President Barack Obama’s 2015 budget plan proposes to consolidate 250 FSA offices as part of a larger effort to modernize USDA’s farm program system. Garcia said that the proposal would also cut 815 non-federal workers from the payrolls, reducing outlays by over $60 million.

Garcia said FSA was currently using a number of metrics to determine which offices to close. A 2008 farm bill provision, which is still in effect, mandates that the Agriculture Department must consider closing offices less than 20 miles away from a similar facility with two or fewer permanent, full-time employees before it can contemplate closing larger or more distant offices. Beyond that, FSA will place a priority on keeping open offices with heavy workloads – something the agency did not weight heavily when it made the last round of FSA closures after the passage of the 2008 farm bill.

“To be perfectly honest, that was unfortunate,” said Michael Scuse, USDA’s undersecretary for farm and foreign agricultural services, of the last closures. “Offices in areas that should have closed remained open. Offices are open today that should have been closed because of workload.”

Garcia said FSA would also look at the physical location of offices and how many main and sub-offices surround them. Officials also agreed that closure decisions needed to take producers’ opinions into account.

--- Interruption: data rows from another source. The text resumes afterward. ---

Experimental results

- TlClO3 (R3m, powder, 298 K): unit cell (experimental) a = 6.092 Å, c = 8.098 Å
- C13H9BrN2O2S (P21/c, 294 K): unit cell (experimental) 11.37 Å³ per atom
- Mn1.20Pt2.80 (Pm-3m): unit cell (experimental) a = 3.895 Å
- TiOF2 (Pm-3m): unit cell (experimental) a = 3.798 Å
- YCuAl (P-62m, powder, hexagonal ZrNiAl type, 300 K): unit cell (experimental) a = 7.046 Å, c = 4.038 Å
- Tl2GePbS4 (P21/c): unit cell (experimental) 26.58 Å³ per atom
- H4C3N2O (P212121, 173 K): unit cell (experimental) a = 5.102 Å, b = 8.292 Å, c = 9.306 Å, 9.84 Å³ per atom
- CoH3(CN)6 (P-31m, powder, 8 K): unit cell (experimental) a = 6.412 Å, c = 5.718 Å
- Sr2La(FeO3)3 (R-3c, 300 K): unit cell (experimental) a = 5.482 Å, c = 13.405 Å
- C6H4S4 (P21/c, 290 K): unit cell (experimental) a = 7.352 Å, b = 4.018 Å, c = 13.901 Å
- YSi3Ni (Amm2): unit cell (experimental) a = 4.01 Å, b = 3.947 Å, c = 20.958 Å, 16.59 Å³ per atom
- LaBaNiTaO6 (Fm-3m): unit cell (experimental) a = 8.024 Å
- K3Al2Si4O13 (P21): unit cell (experimental) 14.91 Å³ per atom
- C7H6N6O2 (P-1, 295 K): unit cell (experimental) 10.58 Å³ per atom
- LaNi4Mn (P6/mmm, 295 K): unit cell (experimental) a = 5.094 Å, c = 4.07 Å
- Ti3Au (Pm-3n): unit cell (experimental) a = 5.096 Å, 16.54 Å³ per atom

Laboratory data

composition & method & size of the conduction band offset [eV] \\
\hline
CdS (CdS buffer and ZnO window layer, with ZnO) & experiment & 0.4 \\
Al2O3 (film, on Si(100), from measured 3.23 eV barrier less Si gap 1.12 eV, with Si, Al2O3's edge is higher) & experiment & 2.11 \\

Measured properties

- PbO (298 K): formation enthalpy (lab-measured) -217.86 kJ/mol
Reported measurements

When Au (at 600 nm, bulk sample, 298 K) is measured, the refractive index is 0.21.

Researchers measured Pb2(SO4)O (at 589 nm, lanarkite, monoclinic, mineral data, greatest principal value) and found that its refractive index is 2.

Reported measurements

According to lab measurements, Re2O7 has a heat of fusion of 64.1 kJ/mol.

According to lab measurements, TlBr has a heat of fusion of 16.3 kJ/mol.

According to lab measurements, K2O has a heat of fusion of 32.7 kJ/mol.

According to lab measurements, Na2CO3 has a heat of fusion of 29.67 kJ/mol.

Values from experiment

formula & method & density [g/cm³] \\
\hline
Cu2HgI4 (tetragonal (red)) & experiment & 6.1 \\
Ba8Al16Si30 (Pm-3n, type-I clathrate) & experiment & 3.3 \\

Thulium (Tm) is a metal, with no band gap.

Thulium orthochromite is characterized by a band gap of 3.29 eV.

Measured properties

compound & method & Vickers hardness [GPa] \\
\hline
KH2PO4 (tetragonal, second-harmonic (doubler) cut plane, 0.1 N load, indenter diagonal 120 deg from [110], hardest direction, 298 K) & experiment & 1.49 \\
Al2O3 (ceramic, grain size 25 um, 99.9% dense) & experiment & 16 \\
MgAl2O4 (Fd-3m, ceramic, spinel, 298 K) & experiment & 14.3 \\
Y2O3 (ceramic, HV0.5, approximate) & experiment & 7 \\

Reported measurements

- Ga0.943Ge0.057N0.988 (film, wurtzite, polycrystalline, sputtered at 100 C, EDS composition): unit cell (measured) a = 3.21 Å, c = 5.21 Å
- NH4HS (tetragonal): unit cell (measured) a = 6.01 Å, c = 4.01 Å
- SiO2 (fibrous orthorhombic silica, Icma setting): unit cell (measured) a = 4.7 Å, b = 5.1 Å, c = 8.3 Å
- Zn4Be3(SiO4)3S (genthelvite): unit cell (measured) a = 8.109 Å
- GaN (bulk value): unit cell (measured) a = 3.188 Å
- KAlSi3O8 (orthoclase): unit cell (measured) a = 8.625 Å, b = 12.996 Å, c = 7.193 Å
- Li4B2O5 (α, 153 K): unit cell (measured) a = 10.15 Å, b = 4.737 Å, c = 17.588 Å
- Pb2O3 (monoclinic): unit cell (measured) a = 7.814 Å, b = 5.627 Å, c = 8.465 Å
- Al2S3 (γ, ordered-vacancy wurtzite type, trigonal): unit cell (measured) a = 6.47 Å, c = 17.26 Å
- Ag3AuSe2 (β (fischesserite, cI48), natural mineral): unit cell (measured) a = 9.967 Å
- MoN0.65 (film, cubic, oriented on MgO, grown at 40 mTorr): unit cell (measured) a = 4.24 Å
- Na6(SO4)2ClF (H5_8 type): unit cell (measured) a = 10.1 Å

Experimental results

When Na2SO4 (Fddd, at 589 nm, thenardite, least principal value, 298 K) is measured, the refractive index is 1.471. Researchers measured Ge (near bandgap wavelength, 298 K) and found that its refractive index is 4. When YbF3 (film, at 10000 nm, e-beam evaporated) is measured, the refractive index is 1.48. Researchers measured CoCO3 (at 589 nm, spherocobaltite, along c) and found that its refractive index is 1.6. Researchers measured InAs (F-43m, sphalerite, average between LO phonon and gap (n infinity), 298 K) and found that its refractive index is 3.5. When SrAl2Si2O8 (at 589 nm, synthetic fibres, feldspar structure uncertain, greatest principal value) is measured, the refractive index is 1.586. When AgBr (bromirite) is measured, the refractive index is 2.253. When BaZrSi3O9(H2O)3 (at 589 nm, komkovite, in the basal plane) is measured, the refractive index is 1.671. When Ca(H2PO4)2(H2O) (P-1, at 610 nm, middle principal value) is measured, the refractive index is 1.515. Researchers measured Ag (at 600 nm, 300 K) and found that its refractive index is 0.05. When CuFe2(SO4)4(H2O)6 (P21/c, at 589 nm, ransomite, middle principal value) is measured, the refractive index is 1.643. Researchers measured LiNbO3 (at 780 nm, congruent, as-grown, along c, 298 K) and found that its refractive index is 2.18. When LiTaO3 (film, at 800 nm, epitaxial, along c) is measured, the refractive index is 2.16. When LiTaO3 (at 633 nm, interpolated in wavelength from measured data, in the basal plane, 298 K) is measured, the refractive index is 2.177. When BaSi2Al2O8 (at 589 nm, uniaxial form, along c) is measured, the refractive index is 1.5712. When La2O3 (film, sol-gel coating) is measured, the refractive index is 1.78.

According to lab measurements, Fe14Y2B has a Curie temperature of 566 K. According to lab measurements, GdNiIn (listed as T_C or temperature of peak magnetocaloric effect) has a Curie temperature of 94 K. In the laboratory, BaFe15.86Co2.14O24.86F2.14 (W-type hexaferrite) shows a Curie temperature of 701 K. According to lab measurements, GdCo2 (Fd-3m, C15 Laves (MgCu2 type)) has a Curie temperature of 404 K. According to lab measurements, La0.65Ca0.3Ag0.05MnO3 (Pnma, polycrystal, orthorhombic perovskite, in 50 mT) has a Curie temperature of 254 K. According to lab measurements, GdRuSi has a Curie temperature of 78.3 K. In the laboratory, GdCo3B2 shows a Curie temperature of 56 K. According to lab measurements, Zr0.7Nb0.3Fe2 (approximate) has a Curie temperature of 327 K. According to lab measurements, La0.74Pb0.26MnO3 (second of two determination methods) has a Curie temperature of 318.5 K. In the laboratory, Cr2S3 (rhombohedral) shows a Curie temperature of 120 K. In the laboratory, Gd5Ge2Si1.54Sn0.46 (first-order magneto-structural transition) shows a Curie temperature of 218.4 K. According to lab measurements, CrO2 has a Curie temperature of 400 K. According to lab measurements, CuFe5O8 has a Curie temperature of 630 K. In the laboratory, Co5(OH)8(H2O)2(NO3)2 (broad transition, possible minor magnetic impurity phase) shows a Curie temperature of 30 K. According to lab measurements, Co0.0191Pd0.9809 (mean of Gaussian distribution of Curie temperatures) has a Curie temperature of 87 K. According to lab measurements, Fe2O3 (γ) has a Curie temperature of 973 K.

Co2SiO4 (olivine, Pbnm setting) was studied experimentally, and its unit cell equals a = 4.781 Å, b = 10.3 Å, c = 6 Å.
Rb2BeF4 was studied experimentally, and its unit cell equals a = 7.649 Å, b = 10.184 Å, c = 5.87 Å.
As measured, TmFe2O4 (R-3m, (1,1)-type) is found to have a unit cell of a = 3.472 Å.
La2Hf2O7 (Fd-3m, pyrochlore) was studied experimentally, and its unit cell equals a = 10.78 Å.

Laboratory data

By experiment, one obtains for ZnO (bulk, experimental value) a band gap of 3.4 eV.
By experiment, one obtains for ZnSe (cubic, direct, 4.2 K) a band gap of 2.82 eV.
By experiment, one obtains for CdS (β) a band gap of 2.5 eV.
By experiment, one obtains for CdTe (F-43m, zincblende, direct, 300 K) a band gap of 1.48 eV.
By experiment, one obtains for AlSb (polycrystal, thermal gap, extrapolated to 0 K, 0 K) a band gap of 1.6 eV.
By experiment, one obtains for CuCrSnSe4 (cubic) a band gap of 0.5 eV.
Measurements on SiC (P63mc, 6H, excitonic gap, Eg minus exciton binding energy, 2 K) yield a band gap of 3.02 eV.
By experiment, one obtains for InP (0 K) a band gap of 1.41 eV.
By experiment, one obtains for KF (film, absorption shoulder assigned to onset of band-to-band transitions, optical absorption) a band gap of 10.9 eV.
Measurements on Pb5Sb4S11 (boulangerite, natural mineral) yield a band gap of 1.47 eV.
Measurements on GaAs (low-temperature grown) yield a band gap of 1.43 eV.
Measurements on InAs (direct) yield a band gap of 0.34 eV.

| Material | Energy gap (eV) |
|---|---|
| Sr2MnGe2O7 | 3.5 |
| ZrGeTe4 | 0.5 |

“You’re exactly right: We need to include states, [FSA state executive directors], and [district directors], as well as the customers and clients in the states that we’re serving,” Scuse said in response to questioning by Rep. Alan Nunnelee, R-Miss.

“If you continue to move in that direction, I think you’ll get a lot of cooperation (from the farming community)” Nunnelee said.

Either way, officials stressed, the closures will not happen immediately. Echoing comments made by Agriculture Secretary Tom Vilsack on Capitol Hill last week, Scuse said would FSA would maintain its staffing levels – partly to implement the 2014 farm bill – through the end of the fiscal year, which concludes in September.

Over the next three years, USDA will also work to implement what it calls the “model service-center concept,” through which the department is hoping to streamline and modernize their field offices. Scuse said FSA is reorganizing into three tiers. Central offices will house FSA management and the bulk of agency staff; sub-offices will have fewer employees; and satellite offices will operate with even more limited staffing and hours. 

The USDA official said producers would eventually be able to learn about all USDA farm programs at FSA offices. An improved IT system will also allow farmers to file some of their paperwork from the web, obviating the need for regular truck rides to distant field offices.

Still, almost all lawmakers who attended the hearing – including Subcommittee Ranking Member Sam Farr, D-Calif., and Reps. Sanford Bishop Jr., D-Ga., and David Valadao, R-Calif., expressed some concern over the administration’s plan to close FSA offices.

The Senate side has also criticized the budget proposal. Sen. Kirsten Gillibrand, D-N.Y., said last month that farmers “should not have to make such a long haul” to visit FSA offices.